Vishnu Krishnan, a planner on the downtown housing team, summarized the downtown housing plan’s goals: to increase housing feasibility downtown by adjusting development and design standards, addressing infrastructure and parking constraints, and identifying policy tools to encourage housing near transit. Krishnan said the team’s initial feasibility testing showed mid‑rise residential becomes financially more attractive under improved market conditions and that local policy changes can help accelerate projects when the market recovers.

Director Jonathan Lake explained that SB 79 will take effect July 1, 2026, and for Palo Alto would allow by‑right heights generally between 65 and 95 feet and densities up to 160 dwelling units per acre within a half‑mile of qualifying stations (University Avenue, California Avenue and portions of the San Antonio station area), with residential floor‑area ratios and the ability to obtain additional concessions under state density bonus law. Lake cautioned that the law’s implementation raises numerous uncertainties, including how much development will actually occur, whether office property owners will redevelop for housing, and what environmental review, if any, will be required for a local alternative plan.

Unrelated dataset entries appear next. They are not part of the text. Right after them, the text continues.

Calculated properties

Ti7Ge in Pm-3 / HSE06 / formation energy -0.1 eV atom⁻¹
BaRuZnGe2 in I-4m2 / HSE06 / formation energy -0.3 eV atom⁻¹
Ga2SbBi in I-42d / r2SCAN+rVV10 / atomic volume 30 Å3/atom
Sc2HfN3 in Immm / PBEsol / density of electronic states g(E) within roughly 0.2 eV on either side of the Fermi level 0.176 states/eV per atom / Voigt–Reuss–Hill shear modulus 182.9 GPa / Hill-averaged Young's modulus 436.5 GPa / Hill-averaged Poisson ratio 0.193 / polycrystalline longitudinal sound velocity 7.913 km s⁻¹ / polycrystalline transverse sound velocity 4.880 km s⁻¹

First-principles data

At the HSE06+SOC level, electrons as charge carriers in Cd₄SeS₃ (R3m) shows a Seebeck coefficient (1e+18 cm⁻³ doping, 300 K) of -258 μV/K, a Seebeck coefficient (1e+19 cm⁻³ doping, 300 K) of -97 μV/K and a Seebeck coefficient (1e+20 cm⁻³ doping, 300 K) of -25 μV/K.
Calculated properties

Compound  Case  Method  Remark  Result
isolated neutral Li–Pt diatomic system  ΔE = E_pair − ΣE_atom, lowest electronic state identified  scalar-relativistic MP2  not checked against measurements; lacks spin-orbit coupling, which matters here  V(r = 0.7 Å) 122.9 eV; V(r = 0.8 Å) 73.38 eV; V(r = 0.9 Å) 44.01 eV; V(r = 1 Å) 26.26 eV; V(r = 1.1 Å) 15.51 eV; V(r = 1.2 Å) 8.970 eV
isolated neutral Cr–Hf diatomic system  ΔE = E_pair − ΣE_atom, lowest electronic state identified  scalar-relativistic LDA  not checked against measurements  V(r = 0.3 Å) 9558.3 eV; V(r = 0.35 Å) 6351.0 eV; V(r = 0.4 Å) 4305.5 eV; V(r = 0.45 Å) 2983.1 eV; V(r = 0.5 Å) 2121.3 eV; V(r = 0.6 Å) 1140.2 eV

triclinic Zr$_{15}$N$_{16}$ in P-1, No. 2, Zn in an interstitial position by r2SCAN → voltage on addition of one Zn atom -0.32 V, partial atomic volume of a single added Zn atom 1.4 Å3, change in the cell's net magnetic moment due to a single zinc interstitial 0.00 μB
rhombohedral SrUO$_{4}$ by derived from a search for surface states (r2SCAN) → fraction of the bulk semilocal band gap retained at the surface 97 %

Staff identified tradeoffs for an alternative, transit‑oriented plan: a potential benefit would be a more nuanced distribution of additional floor area that preserves lower‑scale character in sensitive blocks by shifting development potential to other parcels; costs and unknowns include extra staff time, additional consultant work, a required state review by the Department of Housing and Community Development (HCD), unclear HCD review criteria and timing, and possible environmental analysis. Lake noted that an alternative plan must keep the same overall development potential within a station radius while limiting reductions on any single site and avoiding creating extreme density concentrations on others.

Council members discussed priorities and next steps. Some members supported a targeted alternative‑plan effort to explore whether Palo Alto could preserve lower‑scale character in parts of University Avenue or other sensitive locations by shifting development potential to other nodes. Several council members recommended forming an ad hoc group to help staff explore SB 79 implementation details and to coordinate the downtown plan, the San Antonio area plan and California Avenue planning work.

Public comment included a resident who said she intends to develop a property within a station radius and urged the city not to use procedural delays to obstruct implementation. Several council members and staff said they would seek additional technical analysis — including feasibility modeling, rough visual massing studies of potential build‑outs, and conversations with HCD and regional agencies — before deciding whether to pursue a formal alternative plan.

Ending

Council directed staff to continue analysis and recommended forming an ad hoc to work with staff on SB 79 implications and how to coordinate related planning efforts. Staff said it would return with further technical analysis and options for council consideration.